Commenting on the disqualifications, Martin Gitner, Deputy Head Investigator at the Insolvency Service, said:

"Mr O’Driscoll was responsible for the company making false promises to people to persuade them to enter into agreements. He was also responsible for the company failing to keep or produce proper accounting records, the absence of which means that not all the company’s funds and assets can be traced.

Consumers and the wider business community need protection from people who operate companies in such unscrupulous ways.

This disqualification should serve as a warning that if directors behave in this way their conduct will be investigated and they will be removed from the business environment."

Notes to editors
Ethical Elegance Ltd (CRO No. 05978081) was incorporated on 25 October 2006 and was dormant till it commenced trading in March 2013.
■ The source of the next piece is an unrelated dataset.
[-6.02, 7.64, 29.15], [6.07, 7.61, 29.16], [1.85, 5.75, 27.91], [1.7, 2.17, 27.76], [-1.64, 13.07, 27.78], [-1.8, 2.01, 27.63], [-3.62, 10.15, 26.35], [3.67, 5.12, 26.37], [3.71, 9.15, 26.08], [-0.01, 2.4, 26.09], [-1.84, 4.34, 46.66], [1.89, 10.89, 46.66], [-1.8, 10.72, 46.37], [-1.79, 8.26, 46.37], [-3.62, 3.87, 45.18], [0.21, 11.17, 44.99], [-3.8, 7.82, 44.99], [0.03, 7.62, 44.79], [0.61, 13.23, 43.63], [-4.21, 5.76, 43.63], [-0.51, 5.8, 43.36], [0.57, 9.44, 43.36], [-1.31, 11.31, 40.88], [-2.28, 7.68, 40.88], [-2.39, 3.88, 40.64], [2.43, 11.35, 40.65], [-1.79, 9.49, 39.42], [-1.96, 5.93, 39.27], [2.02, 9.3, 39.26], [-5.44, 5.74, 39.09], [0.02, 6.38, 37.85], [0.04, 8.86, 37.85], [0.07, 12.73, 37.61], [-3.66, 6.26, 37.62], [-1.84, 4.39, 35.11], [1.89, 10.85, 35.11], [-1.8, 10.74, 34.87], [-1.81, 8.26, 34.87], [-3.62, 3.88, 33.63], [0.19, 11.18, 33.46], [-3.79, 7.81, 33.46], [0.02, 7.61, 33.29], [0.6, 13.23, 32.08], [-4.22, 5.76, 32.08], [-0.47, 5.8, 31.84], [0.5, 9.43, 31.84], [-1.31, 11.3, 29.37], [-2.35, 7.69, 29.33], [-2.37, 3.88, 29.19], [2.43, 11.35, 29.2], [-1.8, 9.5, 27.9], [-1.96, 5.9, 27.77], [2.01, 9.34, 27.77], [-5.44, 5.72, 27.64], [0.02, 6.37, 26.37], [0.03, 8.86, 26.36], [0.07, 12.81, 26.11], [-3.66, 6.03, 26.08]], "relaxed_positions_A": [[5.47, 6.49, 7.21], [0.0, 11.82, 7.1], [-0.0, 7.96, 7.28], [-1.82, 9.63, 7.46], [0.0, 8.25, 9.63], [5.47, 6.09, 9.89], [-1.83, 9.88, 9.83], [-0.0, 11.45, 10.08], [-1.82, 10.06, 12.33], [0.0, 7.91, 12.52], [0.0, 11.66, 12.52], [5.47, 5.75, 12.71], [0.0, 11.83, 14.94], [-1.82, 9.68, 15.13], [5.47, 5.93, 15.13], [0.0, 7.53, 15.32], [5.47, 6.11, 17.56], [0.0, 11.45, 17.74], [0.0, 7.7, 17.74], [-1.82, 9.3, 17.93], [0.0, 7.88, 20.18], [5.5, 5.74, 20.38], [-1.82, 9.45, 20.38], [0.01, 11.08, 20.62], [-1.83, 9.64, 22.75], [-3.65, 7.52, 23.04], [3.65, 3.8, 22.9], [-1.81, 12.77, 23.07], [1.82, 6.49, 7.21], [3.65, 4.32, 7.1], [-3.65, 7.96, 7.28], [1.82, 2.13, 7.46], [-3.65, 8.25, 9.63], [1.83, 6.09, 9.89], [1.82, 2.38, 9.83], [3.65, 3.95, 10.08], [1.82, 2.56, 12.33], [-3.65, 7.91, 12.52], [3.65, 4.16, 12.52], [1.82, 5.75, 12.71], [3.65, 4.33, 14.94], [1.82, 2.18, 15.13], [1.82, 5.93, 15.13], [-3.65, 7.53, 15.32], [1.82, 6.11, 17.56], [3.65, 3.95, 17.74], [-3.65, 7.7, 17.74], [-5.47, 9.3, 17.93], [-3.65, 7.88, 20.18], [1.83, 5.73, 20.34], [1.81, 1.94, 20.4], [-3.64, 11.09, 20.59], [1.82, 2.17, 22.76], [0.01, 0.0, 23.22], [-0.0, 3.83, 22.92], [1.83, 5.3, 23.02], [-5.47, 6.49, 7.21], [-3.64, 4.32, 7.1], [3.64, 7.96, 7.28], [1.82, 9.63, 7.46], [3.65, 8.25, 9.63], [-5.47, 6.09, 9.89], [1.82, 9.88, 9.83], [-3.65, 3.95, 10.08], [1.82, 10.06, 12.33], [3.65, 7.91, 12.52], [-3.65, 4.16, 12.52], [-5.47, 5.75, 12.71], [-3.65, 4.33, 14.94], [1.82, 9.68, 15.13], [-5.47, 5.93, 15.13], [3.65, 7.53, 15.32], [-5.47, 6.11, 17.56], [-3.65, 3.95, 17.74], [3.65, 7.7, 17.74], [1.82, 9.3, 17.93], [3.65, 7.87, 20.18], [-5.47, 5.73, 20.4], [1.84, 9.45, 20.4], [3.65, 11.08, 20.65], [1.83, 9.63, 22.78], [-0.0, 7.47, 22.99], [0.0, 11.26, 22.94], [1.82, 12.78, 23.07], [-1.83, 6.49, 7.21], [0.0, 4.32, 7.1], [-0.0, 0.46, 7.28], [-1.82, 2.13, 7.46], [0.0, 0.75, 9.63], [-1.82, 6.09, 9.89], [-1.83, 2.38, 9.83], [-0.0, 3.95, 10.08], [-1.82, 2.56, 12.33], [0.0, 0.41, 12.52], [0.0, 4.16, 12.52], [-1.82, 5.75, 12.71], [0.0, 4.33, 14.94], [-1.82, 2.18, 15.13], [-1.82, 5.93, 15.13], [0.0, 0.03, 15.32], [-1.82, 6.11, 17.56], [0.0, 3.95, 17.74], [0.0, 0.2, 17.74], [5.47, 9.3, 17.93], [0.0, 0.37, 20.18], [-1.85, 5.72, 20.36], [-1.82, 1.94, 20.42], [-0.0, 3.59, 20.6], [-1.81, 2.15, 22.79], [3.65, 7.43, 23.08], [-3.64, 3.79, 22.99], [-1.83, 5.31, 23.03], [-5.48, 8.09, 46.56], [5.54, 7.14, 46.56], [1.85, 6.97, 46.27], [1.85, 4.51, 46.27], [0.02, 0.12, 45.09], [3.86, 7.41, 44.9], [-0.15, 4.07, 44.89], [3.68, 3.87, 44.69], [4.26, 9.47, 43.54], [-0.56, 2.01, 43.53], [-4.16, 9.55, 43.26], [4.21, 5.69, 43.26], [2.33, 7.55, 40.78], [1.37, 3.92, 40.79], [-6.04, 7.62, 40.54], [6.08, 7.6, 40.55], [1.85, 5.74, 39.33], [1.69, 2.18, 39.17], [-1.63, 13.05, 39.17], [-1.8, 1.98, 38.99], [-3.63, 10.12, 37.75], [3.68, 5.11, 37.76], [3.72, 8.97, 37.52], [-0.01, 2.51, 37.52], [-5.49, 8.14, 35.01], [5.54, 7.1, 35.01], [1.85, 6.98, 34.77], [1.84, 4.5, 34.77], [0.02, 0.12, 33.53], [3.83, 7.42, 33.36], [-0.15, 4.06, 33.36], [3.67, 3.86, 33.2], [4.25, 9.48, 31.98], [-0.57, 2.01, 31.98], [-4.12, 9.55, 31.74], [4.15, 5.68, 31.74], [2.42, 7.57, 29.25], [1.29, 3.92, 29.26], [-6.02, 7.63, 29.0], [6.08, 7.6, 29.01], [1.85, 5.74, 27.83], [1.68, 2.19, 27.64], [-1.63, 13.05, 27.63], [-1.81, 2.0, 27.47], [-3.62, 10.15, 26.25], [3.67, 5.12, 26.24], [3.69, 9.14, 25.95], [-0.01, 2.38, 25.96], [-1.84, 4.34, 46.56], [1.89, 10.89, 46.56], [-1.8, 10.72, 46.27], [-1.79, 8.26, 46.27], [-3.62, 3.87, 45.09], [0.21, 11.16, 44.9], [-3.8, 7.82, 44.89], [0.03, 7.62, 44.69], [0.61, 13.22, 43.54], [-4.21, 5.76, 43.53], [-0.51, 5.8, 43.26], [0.56, 9.44, 43.26], [-1.32, 11.3, 40.78], [-2.28, 7.67, 40.79], [-2.39, 3.87, 40.54], [2.43, 11.35, 40.55], [-1.8, 9.49, 39.33], [-1.96, 5.93, 39.17], [2.02, 9.3, 39.17], [-5.44, 5.73, 38.99], [0.02, 6.37, 37.75], [0.04, 8.86, 37.76], [0.07, 12.72, 37.52], [-3.66, 6.26, 37.52], [-1.85, 4.39, 35.01], [1.89, 10.85, 35.01], [-1.8, 10.73, 34.77], [-1.81, 8.25, 34.77], [-3.62, 3.87, 33.53], [0.19, 11.17, 33.36], [-3.79, 7.81, 33.36], [0.02, 7.61, 33.2], [0.6, 13.23, 31.98], [-4.22, 5.76, 31.98], [-0.47, 5.8, 31.74], [0.5, 9.43, 31.74], [-1.26, 11.31, 29.26], [-2.41, 7.67, 29.23], [-2.39, 3.88, 29.05], [2.42, 11.35, 29.05], [-1.81, 9.49, 27.83], [-1.98, 5.91, 27.64], [2.01, 9.31, 27.66], [-5.45, 5.71, 27.45], [0.02, 6.37, 26.26], [0.02, 8.85, 26.27], [0.05, 12.84, 25.94], [-3.64, 5.99, 25.93]], "largest_force_eV_per_A": 0.042}, "run_times": ["structure search with the learned potential PET-MAD and D3 (208 atoms): 482 s on 16 vCPUs (AMD EPYC).", "r²SCAN+rVV10 potentials and edges of a bulk crystal in our DFT code, 2 runs (4 to 24 atoms): 7 to 32 s each on 16 vCPUs (AMD EPYC, Intel Xeon).", "HSE06 band edges of a bulk crystal in our DFT code (4 atoms): 38 s on 16 vCPUs (AMD EPYC).", "HSE06 band edges of a bulk crystal in our DFT code (24 atoms): 33 s on 60 vCPUs (Intel Xeon).", "r²SCAN+rVV10 relaxation of a slab in our DFT code, 3 runs (96 to 208 atoms): 75 to 1,665 s each on 16 vCPUs (AMD EPYC, Intel Xeon).", "r²SCAN+rVV10 single point of a slab in our DFT code, 3 runs (96 to 208 atoms): 39 to 446 s each on 16 vCPUs (Intel Xeon)."]}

Craig Phillip O’Driscoll was appointed as director on 4 March 2013 and remained the sole director thereafter. His date of birth is 28 May 1983.

The company’s registered office address was 145-157 St John’s Street, London EC1V 4PW. The company operated out of rented properties in Bromley and Dartford in Kent.

The company traded by offering to exchange customers’ fine wine investment assets for diamonds and to sell the diamonds on the customers’ behalf. Between May 2013 and August 2013 at least seven customers entered into asset exchange agreements with the company whereby the customers transferred wine assets to the company after being offered diamonds stated to be worth £243,284. The customers’ wines were sold by the company for a total of £128,407. The company failed to acquire diamonds to the values offered to the customers and it failed to sell any diamonds on behalf of customers. The total cost of diamonds purchased by Ethical Elegance Ltd amounted to £44,458. Some of the customers were sent diamonds in the post, but the values of these were substantially below the amounts that had been promised to customers to induce them to enter into the agreements in the first place.

The company entered into creditors’ voluntary liquidation on 29 October 2013. Its assets totalled £3,527 and its liabilities totalled £239,600, giving a deficiency of £236,073. No accounting records for Ethical Elegance Ltd were provided to the Liquidators. In the absence of accounting records it was not possible to explain and account for expenditure from the bank account totalling £177,257 or to trace diamonds purchased by the company costing £16,411.